Not a story so much as an incident that becomes a turning point in two people’s lives, Once relates a brief but memorable encounter between a bearded Dublin street musician (Glen Handard of the Irish band the Frames) and a young, ponytailed Czech pianist (19-year-old singer-songwriter Markéta Irglová).
He plays guitar on street corners; she notices his playing and is intrigued. She observes that he plays edgy, heartfelt songs only at night; he explains that he makes his money during the day from passersby who only want to hear popular songs they know. He works in his father’s vacuum cleaner repair shop; she has, yes, a broken vacuum cleaner. She plays piano, but doesn’t own one; a shop owner lets her use the store piano during lunch hour. They play together and collaborate on a song.

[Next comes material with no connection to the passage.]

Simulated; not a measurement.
{"formula": "ZnBe2Te3", "space_group": "Cc", "property": "refractive index and optical absorption", "method": {"name": "r²SCAN by independent particles, moved to HSE06's gap, without excitons, local fields, phonons or spin–orbit coupling", "program": "dft", "known_error": "In our tests on 54 crystals with direct gaps over 1.2 eV, it missed the refractive index measured below the gap by 3% on average, while Abbe numbers were about a quarter too high, and absorption near the edge was often only half the measured."}, "notes": ["If p, d or f levels of Te form a band edge, spin–orbit coupling mixes them, which can brighten a weak or forbidden transition, though not one that parity forbids.", "The onsets share the error of HSE06's gap. In our tests on 150 semiconductors to which it gave 1 to 4 eV, HSE06 missed the measured gap by 0.3 eV on average, and was up to about 1 eV too narrow in ionic ones.", "Coordinates of k are in the reciprocal axes of the conventional cell.", "The remaining notes are on the crystal's structure and ground state.", "The gap in r²SCAN is typically 20 to 30% too narrow, by our tests.", "With spin–orbit coupling a gap in r²SCAN is usually too narrow, so it needn't be nearer the real one than the gap without."], "caution": "Some of these results are doubtful; see the notes after them.", "structure": {"cell": {"a": 7.108, "b": 12.336, "c": 7.1, "beta": 109.23}, "sites": [["Zn", "4a", 0, 0.0858, 0], ["Be", "4a", 0.0001, 0.4168, 0.0008], ["Be", "4a", 0.0013, 0.2537, 0.5013], ["Te", "4a", 0.1082, 0.4181, 0.3688], ["Te", "4a", 0.1329, 0.26, 0.8704], ["Te", "4a", 0.1369, 0.0931, 0.39]], "relaxed_in": "r²SCAN", "starting_structure": "a calculated one from the Alexandria database"}, "values": {"refractive_index_at_long_wavelengths": 2.65, "electronic_permittivity": 7.04, "refractive_index_at_589_nm": 2.83, "refractive_index_at_589_nm_by_polarisation": {"at 17° from c": 2.82, "along b": 2.84, "at 36° from a": 2.84}, "birefringence_at_long_wavelengths": 0.017, "birefringence_at_589_nm": 0.022, "abbe_number": 12, "onset_of_direct_absorption_at_1_per_μm_eV": 3.5, "onset_above_band_gap_eV": 0.73, "onset_of_direct_absorption_at_10_per_μm_eV": 3.85, "direct_absorption_at_589_nm_per_μm": 0, "efficiency_of_an_ideal_solar_cell_0.5_μm_thick_by_direct_absorption_percent": 1.1}, "ground_state": {"method": "r²SCAN", "program": "dft", "energy_above_hull_meV_per_atom": 10, "magnetic_order": "none"}, "notes_on_the_results": {"notes": ["Every transition is moved up by 0.36 eV, which makes the least direct gap 3.14 eV, as in HSE06. The band gap in HSE06 is 2.77 eV, and without phonons nothing is absorbed between the two.", "The transition across r²SCAN's least direct gap, at the zone-boundary point k = (0, 1, 0), is forbidden or nearly so: its Kane energy 2|p|²/m is under 0.01 eV. The first transition at that point whose mean Kane energy is 1 eV or more lies 0.42 eV higher.", "Direct absorption that is under 1 per μm, but can still matter in a thick piece, begins at the least direct gap of 3.14 eV.", "The polarisations' onsets lie close together: their spread, from where one reaches 1 per μm to where all do, is 0.04 eV.", "Up to 10 eV, the mean ε₂, smoothed, has a peak of 20 at 5.5 eV.", "Sunlight (AM1.5G) offers 3.3 mA/cm² above the band gap of 2.77 eV, of which a film 500 nm thick on a mirror, with no reflection at its front, absorbs 0.5. With only the radiative loss of a perfect absorber with that gap, a film's efficiency would be 1.1%. That counts only direct absorption. With so indirect a gap a real film also absorbs with a phonon's help, as silicon does, and could be far more efficient.", "Spin–orbit coupling, which is left out, narrows the least direct gap by 0.24 eV, and may move the onsets by as much. A solar cell's efficiency could be far from this one."]}, "run_times": {"this_property": ["HSE06 single point with band energies (12 atoms, 36 k-points, bands at 3 k-points): 70 s on 16 vCPUs (AMD EPYC).", "r²SCAN single point with independent-particle optics, 2 runs (12 atoms, 4×4×4 k-mesh): 15 s (1 k-point for the optics, 25 empty bands) and 15 min (55 empty bands) on 4 vCPUs (AMD EPYC).", "Together these used 78 vCPU-minutes."]}}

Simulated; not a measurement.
{"formula": "MnWO4", "space_group": "P2/c", "property": "relaxed structure and ground state", "method": {"name": "PBEsol", "program": "dft", "in_general": "The crystal is relaxed with density functional theory in a plane-wave PAW code, using PBEsol, a GGA functional, with spin. DFT starts from a learned potential's guess (PET-MAD or PET-OMat) where that lies near the starting structure, and from the starting structure too where the guess goes far. A few collinear magnetic orders are tried wherever a moment survives, and the relaxation keeps the starting symmetry unless such an order lowers it. All this is at 0 K, for perfectly ordered crystals, without zero-point energy, spin–orbit coupling, a Hubbard U or long-range dispersion forces."}, "values": {"volume_Å3_per_atom": 11.09, "density_g_per_cm3": 7.56, "formation_energy_eV_per_atom": -1.979, "band_gap_eV": 1.07, "least_direct_gap_eV": 1.22, "magnetic_order": "antiferromagnetic", "net_spin_moment_μB_per_formula_unit": 0.0, "largest_atomic_spin_moment_μB": 3.83}, "structure": {"cell": {"a": 4.706, "b": 5.696, "c": 4.963, "beta": 91.07}, "sites": [["Mn", "2e", 0, 0.1745, 0.25], ["W", "2f", 0.5, 0.6773, 0.25], ["O", "4g", 0.2412, 0.1241, 0.5991], ["O", "4g", 0.283, 0.3929, 0.0636]], "relaxed_in": "PBEsol", "starting_structure": "a measured one from the Crystallography Open Database", "before_relaxation": {"space_group": "P2/c", "cell": {"a": 4.828, "b": 5.761, "c": 4.997, "beta": 91.14}, "sites": [["Mn", "2e", 0, 0.1849, 0.25], ["W", "2f", 0.5, 0.68, 0.25], ["O", "4g", 0.25, 0.125, 0.608], ["O", "4g", 0.289, 0.398, 0.059]]}}, "measured": ["Measured at an unlisted temperature: a = 4.828 Å, b = 5.761 Å, c = 4.997 Å and β = 91.14° (Zeitschrift für Kristallographie 207, 193, 1993; COD 9013908). The relaxed volume is 4.3% smaller. In the measured cell, the relaxed fractional coordinates put every atom within 0.07 Å of its measured place."], "notes_on_the_results": {"notes": ["Relaxed MnWO₄: space group P2/c, 12 atoms in the primitive cell, 11.09 Å³ per atom, 7.56 g/cm³", "Neighbours: Mn has 6 O (2 at 2.06, 2 at 2.07 and 2 at 2.18 Å) [MnO₆ octahedron, angles 78 to 105°]. W has 6 O (2 at 1.81, 2 at 1.92 and 2 at 2.12 Å) [WO₆ octahedron, uneven bonds, angles 75 to 103°]. O1 has 1 W at 1.81 Å and 2 Mn at 2.07 and 2.18 Å. O2 has 2 W at 1.92 and 2.12 Å and 1 Mn at 2.06 Å. The shortest Mn–Mn distance is 3.18 Å, W–W 3.20 Å and Mn–W 3.49 Å.", "Formation energy: −1.979 eV per atom, from α-Mn (space group I-43m, taken as ferrimagnetic, unlike the real metal), bcc W (space group Im-3m) and O₂ molecules.", "Magnetism: antiferromagnetic, with no net moment. Spins are parallel out to 4.46 Å, and opposed in all of the Mn–Mn pairs at 4.71 Å and in none at 4.96 Å. The spins form alternating (100) layers, 4.7 Å apart. The moments within atomic spheres, whose radii are about 0.4 of each atom's shortest bond and so grow with it, are Mn ±3.83 μB.", "This is the lowest state found from 14 collinear starts. On the structure relaxed from parallel spins, rougher runs with fewer k-points give the states these energies in meV per Mn, by the share of Mn–Mn pairs that are opposed: this order (none at 3.20 Å and all at 4.73 Å), −55; all at 3.20 Å and all at 4.73 Å, −51; half at 3.20 Å and all at 4.73 Å, −50; all at 3.20 Å and none at 4.73 Å, −50; parallel, 0. With each relaxed and with the full k-points, this state lies 59 meV per Mn below parallel spins. The list leaves out further states, from −50 up.", "Band gap (PBEsol): 1.07 eV, indirect. The least direct gap is 1.22 eV. That is in the zone of the magnetic cell, which is twice as large as the crystal's primitive cell and folds its bands."]}, "run_times": {"this_calculation": ["PBEsol single point, 15 runs (spin-polarised): from 10 s (12 atoms, 72 k-points) to 59 s (12 atoms, 90 k-points, light settings) on 4 vCPUs (Intel Xeon), summing to 6.8 min.", "PBEsol single point, 7 runs (spin-polarised): from 6 s (24 atoms, 48 k-points, light settings) to 61 s (24 atoms, 144 k-points) on 16 vCPUs (Intel Xeon), summing to 2.5 min.", "PBEsol relaxation, 2 runs (spin-polarised): 29 s (12 atoms, 150 k-points, 8 steps) and 76 s (24 atoms, 36 k-points, 7 steps) on 16 vCPUs (Intel Xeon).", "PBEsol single point with band energies, 3 runs (24 atoms, 144 k-points, spin-polarised): from 35 s (bands at 20 k-points) to 69 s (bands at 38 k-points) on 16 vCPUs (Intel Xeon), summing to 2.8 min.", "Together these used 2.3 vCPU-hours."]}}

She is lovely; he is lonely. Both are wounded souls, and their connection is emotional as well as creative, but she has a clear, untroubled sense of who she is, and won’t let things go too far. We never learn their names, and never need to know. It’s not inconceivable that they never learn one another’s names.
Those are the notes, or some of them. What I’ve left out is the music. To call Once a musical is both entirely accurate and thoroughly misleading. It would almost be better to call it the antidote to the musical, or at least the antithesis, whether you love musicals or hate them.
If Once is a musical, then every musician lives in a musical, every painter in an art gallery and every film critic in a film festival. The actual folk-rock they play may or may not be your thing; it doesn’t matter. It’s their thing, and they live and breathe it. Nothing has been staged for our benefit; there’s no offscreen conductor or choreographer in the wings, no show-stopping production number, no artifice or razzle-dazzle. The unrehearsed quality of their first-time collaboration, of his impromptu, semi-comic musical lament on the bus, feels like the real thing. (It just about is. The film was shot in 17 days on a negligible budget.)
Watching Once, one may wonder what the title refers to. Is their chance encounter a once-in-a-lifetime experience? What is or happens once? Is it a fleeting once, like a convergence of celestial bodies? Or is it a lingering once, like true love? As the film draws to a close, it finds the one right note to resolve its lingering tensions. It could easily have gone differently, but it doesn’t misstep — not even once.
Like the personal songs the street musician sings at night, Once doesn’t play to the crowds looking for disposable mainstream fare. It comes from the heart, and for those with an ear out for something new it lingers in the heart and mind.